In light of recent release of the report by Greenpeace entitled ‘Protect the Ocean’, which regrettably contains a series of inaccurate elements and factual mistakes, particularly in relation to the existing legal regime set up by international law, ISA wishes to make a number of corrections to the report.

The legal regime for the seabed beyond national jurisdiction (which covers 54% of the global ocean) is an integral and fundamental part of the international system for ocean governance under the 1982 United Nations Convention on the Law of the Sea (UNCLOS), which is often referred to as the ‘constitution for the ocean’. The ISA is established by the Convention to manage the mineral resources of the deep seabed, which are designated ‘the common heritage of mankind’ on behalf of all humanity.

As a regulatory body, ISA’s role is to allow the sustainable development of mineral resources in a way that balances the need for minerals with rigorous environmental protection. Under international law, no State may explore for or exploit mineral resources in the deep seabed except under a contract with ISA and under the stringent conditions specified in UNCLOS and ISA regulations.

ISA is an intergovernmental organization and its decisions are made by consensus among its 168 Members, all having one vote, with all States and interests represented. ISA also welcome 90 Observers including 28 non-governmental organizations (including Greenpeace) that all have the right to share their views and concerns.

UNCLOS also gives ISA complete and unequivocal jurisdiction to manage environmental impacts of deepsea mining wherever they may occur; be it in on the seafloor or water column. All applications for exploration rights must be accompanied by an assessment of the potential environmental impacts of the proposed activities and by a description of a programme of oceanographic and baseline environmental studies in accordance with international law. The regulations of ISA contain the most highly developed rules for environmental impact assessment for any activity in the ocean beyond national jurisdiction. Even more stringent rules are currently under development for the exploitation phase.

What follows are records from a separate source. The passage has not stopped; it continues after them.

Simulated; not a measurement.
{"formula": "CaNi4GeP2", "space_group": "P4/mmm", "property": "relaxed structure and formation energy", "method": {"name": "r²SCAN", "program": "dft", "known_error": "On compounds other than oxides and halides in our tests, it missed measured formation enthalpies by 0.06 eV per atom and volumes by 1.6% on average. Its competing phases and elements may have used any of our builds. Put on one zero, their energies agreed within 0.13 meV per atom in nine of ten, but about one magnetic run in fifty ended in another state."}, "notes": ["A learned potential took the relaxation's first steps, and DFT finished it. No distortion of lower symmetry was looked for, except any that an order of spins or orbitals brings, so the crystal may be unstable against one.", "The hull is built from a list of measured and predicted phases of these elements, in the same method. Most of those were relaxed by a learned potential and then loosely by DFT, which in a few left the potential's cell as it was.", "In our tests the cohesive energies of 22 transition metals missed by 0.4 eV per atom on average, and a compound carries its elements' errors in proportion.", "The states at the Fermi level are averaged over about 0.1 eV.", "Our list of phases has no other structure of this formula, so none was compared."], "structure": {"cell": {"a": 3.888, "c": 7.276}, "sites": [["Ca", "1a", 0, 0, 0], ["Ni", "4i", 0, 0.5, 0.3128], ["Ge", "1b", 0, 0, 0.5], ["P", "2h", 0.5, 0.5, 0.161]], "relaxed_in": "r²SCAN", "before_relaxation": {"source": "a calculated one from the Alexandria database", "space_group": "P4/mmm", "cell": {"a": 3.928, "c": 7.315}, "sites": [["Ca", "1a", 0, 0, 0], ["Ni", "4i", 0, 0.5, 0.3115], ["Ge", "1b", 0, 0, 0.5], ["P", "2h", 0.5, 0.5, 0.16]]}}, "values": {"formation_energy_eV_per_atom": -0.644, "energy_above_hull_meV_per_atom": 57, "cohesive_energy_eV_per_atom": 4.56, "band_gap_eV": 0.0, "states_at_fermi_level_per_eV_per_atom": 0.55, "unenhanced_sommerfeld_coefficient_mJ_per_K2_per_mol_of_atoms": 1.29, "density_g_per_cm3": 6.18, "volume_Å3_per_atom": 13.75, "magnetic_order": "none", "dimensions_of_bonding": 3, "is_polar": false, "nearest_neighbours_Å": {"Ni–P": 2.24, "Ni–Ge": 2.37, "Ca–P": 2.99}, "neighbours": {"Ca": "8 P at 2.99 Å and 8 Ni at 2.99 Å", "Ni": "2 P at 2.24 Å, 2 Ge at 2.37 Å and 5 Ni (1 at 2.72 and 4 at 2.75 Å)", "Ge": "8 Ni at 2.37 Å [cube]", "P": "4 Ni at 2.24 Å, 1 P at 2.34 Å and 4 Ca at 2.99 Å"}, "shortest_distances_of_other_pairs_Å": {"Ca–Ge": 3.64, "Ca–Ca": 3.89, "Ge–Ge": 3.89}, "lowest_mixture_of_other_formulas": [{"formula": "CaNi5P3", "space_group": "Cmcm", "share_of_atoms": 0.562, "formation_energy_eV_per_atom": -0.77, "structure_is_by_analogy": true}, {"formula": "CaNi2GeP", "space_group": "I4mm", "share_of_atoms": 0.312, "formation_energy_eV_per_atom": -0.751, "structure_is_from": "OQMD"}, {"formula": "NiGe", "space_group": "Pnma", "share_of_atoms": 0.125, "formation_energy_eV_per_atom": -0.263, "structure_is_from": "the Materials Project"}], "energy_above_that_mixture_meV_per_atom": 57}, "notes_on_the_results": {"notes": ["Through its 8 P, Ca shares faces with 4 Ca, and edges with 4 Ca. That count leaves out Ni and Ge.", "The formation energy is relative to fcc Ca, ferromagnetic fcc Ni, diamond Ge and black P (measured enthalpies usually start from red P or else from white P, which lies higher).", "No lower state came from starting with parallel or opposed spins."]}, "run_times": {"relaxation_and_ground_state": ["The learned potential PET-OMat, first guess at the structure, which DFT may not use (8 atoms): 10 s on 4 vCPUs (AMD EPYC).", "r²SCAN single point, 11 runs: from 8 s (8 atoms, 392 k-points, light settings) to 21 s (16 atoms, 196 k-points, spin-polarised, light settings) on 4 vCPUs (AMD EPYC), summing to 2.5 min.", "r²SCAN single point (16 atoms, 147 k-points, spin-polarised, light settings): 8 s on 16 vCPUs (AMD EPYC).", "r²SCAN relaxation (8 atoms, 384 k-points, 5 steps): 18 s on 4 vCPUs (AMD EPYC).", "r²SCAN relaxation (8 atoms, 810 k-points, 4 steps): 8 s on 16 vCPUs (AMD EPYC).", "r²SCAN single point with band energies (8 atoms, 392 k-points, bands at 205 k-points): 14 s on 4 vCPUs (AMD EPYC).", "Together these used 17 vCPU-minutes."]}}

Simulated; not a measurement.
{"material": "amorphous Si₆₀Al₂₇B₁₃ oxide", "nominal_atomic_percent": {"Al": 9.64, "B": 4.64, "O": 64.29, "Si": 21.43}, "how_its_cells_were_made": "The learned potential PET-MAD-S 1.6 cooled 6 melts of about 98 atoms (starting temperature 4000 to 4500 K) at 110 to 120 K/ps, with its pressure corrected to DFT's, to 45% of their starting temperature, and then to 300 K in a few ps. VASP, in r²SCAN+rVV10 without spin, then relaxed each glass's atoms and volume at 0 K. Springs kept the hot anions from pairing. So fast a quench leaves more disorder than a real glass has, and the composition may really crystallise or unmix.", "cell": "Number 1 of 5. One cell's values scatter about the glass's.", "atoms_in_the_cell": {"Al": 9, "B": 5, "O": 63, "Si": 21}, "structure": {"method": "A learned potential's quench, last relaxed in r²SCAN+rVV10 by our DFT code.", "cubic_cell_side_angstrom": 10.804, "positions_angstrom": {"Al": [[9.35, 10.56, 2.37], [7.73, 8.67, 1.69], [5.87, 2.93, 5.69], [9.54, 0.36, 6.41], [0.84, 2.01, 10.53], [4.11, 4.75, 4.93], [8.39, 8.53, 4.78], [2.55, 10.26, 0.22], [7.46, 9.74, 7.54]], "B": [[3.98, 8.78, 9.47], [9.11, 2.81, 5.03], [5.55, 1.99, 3.03], [2.83, 4.53, 2.41], [0.96, 2.04, 7.74]], "O": [[3.56, 9.7, 1.43], [8.9, 1.53, 5.33], [1.3, 5.97, 9.77], [8.37, 9.73, 6.03], [5.01, 8.35, 8.8], [4.9, 7.43, 1.67], [7.99, 5.16, 6.79], [1.66, 2.09, 6.55], [10.34, 5.57, 7.87], [0.25, 3.39, 0.49], [3.81, 10.2, 9.52], [5.9, 6.42, 7.41], [4.13, 3.0, 0.24], [9.58, 5.33, 10.34], [0.56, 7.67, 1.35], [2.35, 3.26, 2.14], [8.3, 9.34, 3.23], [7.5, 6.98, 1.65], [9.93, 6.16, 5.39], [5.85, 1.87, 4.35], [3.61, 8.74, 6.15], [8.22, 2.47, 9.18], [10.4, 1.64, 7.67], [9.31, 9.33, 0.93], [0.08, 10.62, 3.1], [6.45, 2.58, 2.21], [5.99, 3.91, 9.43], [4.0, 3.1, 5.78], [4.35, 1.53, 2.48], [7.56, 8.22, 8.34], [3.44, 0.47, 5.26], [3.85, 5.37, 9.95], [10.25, 7.76, 9.71], [6.36, 6.73, 10.16], [5.85, 10.38, 7.52], [8.51, 3.76, 1.31], [6.51, 2.55, 7.2], [1.49, 2.31, 8.93], [3.05, 8.0, 10.1], [8.69, 1.27, 2.16], [4.64, 9.29, 3.73], [3.45, 6.17, 5.49], [7.3, 7.2, 5.19], [8.52, 3.35, 3.9], [9.85, 3.63, 5.9], [6.25, 9.57, 1.5], [2.03, 9.35, 4.2], [1.28, 7.47, 6.21], [3.01, 6.76, 7.93], [5.63, 5.0, 1.04], [3.83, 1.27, 7.7], [8.68, 0.11, 8.13], [10.32, 8.47, 4.55], [2.28, 5.6, 1.72], [3.85, 4.64, 3.27], [0.26, 10.56, 5.84], [5.89, 4.76, 5.35], [10.2, 1.04, 10.25], [5.81, 1.3, 9.44], [2.29, 1.21, 0.59], [0.96, 9.75, 10.67], [10.42, 5.36, 2.05], [1.15, 6.6, 3.72]], "Si": [[6.64, 2.58, 8.8], [6.78, 5.98, 6.11], [0.34, 7.11, 4.99], [10.68, 8.63, 0.22], [10.54, 6.18, 9.38], [3.2, 1.71, 6.28], [9.9, 4.41, 0.84], [2.89, 7.3, 6.43], [8.06, 2.71, 2.44], [4.84, 9.03, 2.09], [9.57, 5.08, 6.53], [6.28, 7.35, 8.69], [4.92, 4.32, 10.57], [3.5, 9.7, 4.81], [6.1, 6.55, 0.97], [0.53, 9.88, 4.43], [3.35, 2.22, 1.41], [0.9, 6.32, 2.15], [4.88, 0.37, 8.5], [9.35, 1.34, 8.96], [2.79, 6.47, 9.48]]}}, "density": {"method": "The volume that VASP's r²SCAN+rVV10 gave after the learned potential's quench.", "known_error": "It was 4% from the measured density (root mean square) in 45 oxide glasses and dense films.", "g_per_cm3": 2.49}, "thermal_conductivity": {"method": "Calculated by the harmonic theory of Allen and Feldman, in r²SCAN+rVV10 without spin, by our plane-wave PAW DFT code. That relaxed the cell's atoms again at its volume, to 0.003 eV/Å, and found its force constants by perturbation theory, at 500 eV and Γ. They were interpolated to 4×4×4 wavevectors, with the long-ranged forces of the Born charges. A mode's diffusivity sums its couplings to the others by the heat flux, and we gave that sum's delta function a Gaussian's standard deviation of 1.6 meV, which is four spacings of the lower half of the modes. The modes have Bose–Einstein statistics, and the structure is frozen at every temperature. Anharmonicity, the long free paths of sound waves, any electrons' heat and a film's interfaces are left out.", "known_error": "It usually reads low, and it failed its check on films. For about 55 bulk oxide glasses at room temperature, it gave a median 0.8 of the measured value, and 0.65 to 1.1 for eight in ten. About a quarter of those were measured as diffusivities, which we multiplied by our own heat capacities. For 19 oxide and nitride films the median was 0.8 too, but that range was 0.5 to 1.6, and it predicted the changes between one laboratory's films no better than assuming none. In–Zn and In–Ga–Zn oxides read 0.45 to 0.75, and no oxide of Hf or Zr could be checked. Other temperatures are nearly unchecked, and the cold values can be much lower still, as Si₃N₄'s was at 100 K.", "at_300_k_w_per_m_k": 0.935, "along_x_y_and_z_at_300_k_w_per_m_k": [0.909, 0.974, 0.92], "by_temperature_w_per_m_k": {"100 K": 0.449, "150 K": 0.636, "200 K": 0.768, "250 K": 0.863, "300 K": 0.935, "400 K": 1.03, "500 K": 1.09, "600 K": 1.13}}, "dielectric_response": {"method": "Perturbation theory in r²SCAN+rVV10 by our DFT code, on a shifted 2×2×2 mesh, with the ions' part from the harmonic modes at Γ. One soft mode can dominate that part in a cell.", "known_error": "These weren't themselves checked against measurements. In 356 oxide cells both constants were a median 2% above those of a method in VASP, whose static constant erred by about 25% against measured oxides. That one was 1.6 to 1.8 times too high for five of nine films with much La or Zr, and only 0.4 to 0.6 of the four highest measured constants, those of Nb₂O₅, SrTa₂O₆, LaLuO₃ and a bismuth borate.", "electronic_dielectric_constant": 2.36, "static_dielectric_constant": 4.73, "mean_born_charges_e": {"Al": 2.71, "B": 2.15, "O": -1.64, "Si": 3.25}}, "notes_on_the_results": {"remarks": ["One melt gave no relaxation. The relaxation stalled."]}, "run_times": ["r²SCAN+rVV10 relaxation, perturbation theory with a field and Allen–Feldman sums in our DFT code (98 atoms): 357 s on 16 vCPUs (AMD EPYC)."]}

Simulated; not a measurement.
{"formula": "VNi2Pt", "space_group": "I4/mmm", "property": "relaxed structure and formation energy", "method": {"name": "r²SCAN", "program": "dft", "known_error": "On magnetic metals in our tests, it missed measured formation enthalpies by 0.08 eV per atom and volumes by 2% on average. Its competing phases and elements may have used any of our builds. Put on one zero, their energies agreed within 0.13 meV per atom in nine of ten, but about one magnetic run in fifty ended in another state."}, "notes": ["A learned potential took the relaxation's first steps, and DFT finished it. No distortion of lower symmetry was looked for, except any that an order of spins or orbitals brings, so the crystal may be unstable against one.", "The values with spin–orbit coupling rest on a further run, with no atom moved and the spins started along c. All the others leave it out.", "The hull is built from a list of measured and predicted phases of these elements, in the same method. Most of those were relaxed by a learned potential and then loosely by DFT, which in a few left the potential's cell as it was.", "In our tests the cohesive energies of 22 transition metals missed by 0.4 eV per atom on average, and a compound carries its elements' errors in proportion.", "The states at the Fermi level are averaged over about 0.1 eV.", "The formation energy is relative to bcc V, ferromagnetic fcc Ni and fcc Pt.", "r²SCAN can give a metal moments that are too large, or that the real one lacks, and can choose the wrong order."], "structure": {"cell": {"a": 3.645, "c": 7.371}, "sites": [["V", "2a", 0, 0, 0], ["Ni", "4d", 0, 0.5, 0.25], ["Pt", "2b", 0, 0, 0.5]], "relaxed_in": "r²SCAN", "before_relaxation": {"source": "a calculated one from the Open Quantum Materials Database", "space_group": "I4/mmm", "cell": {"a": 3.653, "c": 7.428}, "sites": [["V", "2a", 0, 0, 0], ["Ni", "4d", 0, 0.5, 0.25], ["Pt", "2b", 0, 0, 0.5]]}}, "values": {"formation_energy_eV_per_atom": -0.339, "energy_above_hull_meV_per_atom": 41, "cohesive_energy_eV_per_atom": 5.25, "band_gap_eV": 0.0, "states_at_fermi_level_per_eV_per_atom": 0.66, "unenhanced_sommerfeld_coefficient_mJ_per_K2_per_mol_of_atoms": 1.55, "density_g_per_cm3": 12.32, "volume_Å3_per_atom": 12.24, "magnetic_order": "antiferromagnetic", "kind_of_order_is_decided_in_this_method": true, "net_moment_μB_per_formula_unit": 0.0, "formation_energy_with_spin_orbit_eV_per_atom": -0.339, "band_gap_with_spin_orbit_eV": 0.0, "states_at_fermi_level_with_spin_orbit_per_eV_per_atom": 0.69, "dimensions_of_bonding": 3, "is_polar": false, "nearest_neighbours_Å": {"Ni–Ni": 2.58, "V–Pt": 2.58}, "neighbours": {"V": "4 Pt at 2.58 Å and 8 Ni at 2.59 Å [cuboctahedron]", "Ni": "4 Ni at 2.58 Å, 4 V at 2.59 Å and 4 Pt at 2.59 Å [cuboctahedron]", "Pt": "4 V at 2.58 Å and 8 Ni at 2.59 Å [cuboctahedron]"}, "shortest_distances_of_other_pairs_Å": {"V–V": 3.64, "Pt–Pt": 3.64}, "lowest_mixture_of_other_formulas": [{"formula": "VNi3", "space_group": "I4/mmm", "share_of_atoms": 0.5, "formation_energy_eV_per_atom": -0.223, "structure_is_from": "the Materials Project"}, {"formula": "VNiPt2", "space_group": "Pmmn", "share_of_atoms": 0.5, "formation_energy_eV_per_atom": -0.498, "structure_is_from": "Alexandria"}], "energy_above_that_mixture_meV_per_atom": 21}, "notes_on_the_results": {"notes": ["The crystal lies 41 meV per atom above another structure of this formula, one from Alexandria in space group I-4m2. That structure has a formation energy of −0.380 eV per atom and 12.2 Å³ per atom, and is listed with 4 atoms in its primitive cell. On its own mesh of k-points, that structure's gap is zero in r²SCAN."]}, "run_times": {"relaxation_and_ground_state": ["The learned potential PET-OMat, first guess at the structure, which DFT may not use (4 atoms): 7 s on 4 vCPUs (Intel Xeon).", "r²SCAN single point, 9 runs: from 5 s (4 atoms, 800 k-points, light settings) to 28 s (16 atoms, 200 k-points, spin-polarised, light settings) on 4 vCPUs (Intel Xeon), summing to 2.0 min.", "r²SCAN single point, 3 runs (spin-polarised): from 19 s (16 atoms, 216 k-points, light settings) to 34 s (16 atoms, 256 k-points, light settings) on 16 vCPUs (Intel Xeon), summing to 84 s.", "r²SCAN relaxation (4 atoms, 800 k-points, spin-polarised, 5 steps): 11 s on 4 vCPUs (AMD EPYC).", "r²SCAN relaxation, 3 runs (spin-polarised): from 28 s (4 atoms, 4,500 k-points, 4 steps) to 31 s (4 atoms, 4,800 k-points, 5 steps) on 16 vCPUs, summing to 89 s.", "r²SCAN single point (8 atoms, 500 k-points, spin-polarised, light settings): 17 s on 16 vCPUs (AMD EPYC).", "r²SCAN single point with band energies (8 atoms, 2,400 k-points, bands at 332 k-points, spin-polarised): 50 s on 16 vCPUs (Intel Xeon).", "r²SCAN single point with density of states (8 atoms, 216 k-points, 1,728-point k-mesh for the density of states, spin-polarised): 16 s on 16 vCPUs (Intel Xeon).", "r²SCAN+SOC single point with density of states (8 atoms, 216 k-points, 1,728-point k-mesh for the density of states): 43 s on 16 vCPUs (Intel Xeon).", "Together these used 89 vCPU-minutes."]}}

The legal regime to regulate prospecting, exploration and future exploitation of deep-sea minerals is being developed in a transparent public forum of consensus-building by the international community and in compliance with international law. It is anchored in the driving principle that the proceeds of deep-seabed mining will be shared on a basis of equity, in a transparent manner, and for the benefit of mankind as a whole. There is no other comparable regime that places protection of the environment and benefit to humanity at the front and centre of its mandate.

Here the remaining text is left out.